I stand by what I said on the Vegas comment thread — that comments from those like Campbell keep me from talking about my own experiences in detail. The word “exaggerator” stings particularly strongly. Words like this are the reason that I have personally told exceedingly few people about the assaults, and even fewer in any amount of detail. Remarks like Campbell’s are the reason that, though they can read about it here and someday probably will, I’ve never discussed it with my own family. His words are the kind that kept me in denial for so long and that still keep me from being able to actually use the word “rape” to describe what was done to me. Words like this keep me cowardly, and are the reason that I have such immense respect for those who do publicly talk about their own sexual assaults. Because I know what happens. And honestly, as I began speaking out more and more, I knew that it would eventually happen to me, too.
I know that they’re wrong. I believe with all my heart that I am right. But while I don’t want to say it and give them the satisfaction, you know what, it’s the fucking truth. This kind of shit hurts like hell.

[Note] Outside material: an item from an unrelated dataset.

# Machine-learning estimates for possibly hypothetical materials

Compound	Symmetry	System	Theory	Valence band maximum below the vacuum level [eV]
LuGaO2(01-12) surface	R-3m, no. 166	from the bulk band edges	ML-r²SCAN	3.8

What kind of kick people get out of it, I do not know. I am doing my best to ensure that they don’t silence me. I have closed comments on the Vegas thread for obvious reasons. But I stand by every word I said there. I may have to close comments here, too. I hope that I don’t.
Every so often, comments that I get here throw me over the edge and make me want to burst into tears. This is one of those times and has me considering a break. I don’t know. I do know that I will not be reading the things being said about me on Campbell’s message board thread. I do know that this is my space and I only have to publish the comments of my choosing — and right now, my choosing is going to be in my own best interest, and the best interest of a safe space for those who have survived sexual assault. This has always been my goal. Sometimes my argumentative personality gets the better of me. And clearly, I need to do better at not engaging with these kinds of people.
If Campbell reads this — and he can’t, but I’m sure it will get back to him — I’d like to say that no, his email is not what we call sexual harassment. His email is what we call acting like a shitty excuse for a human being.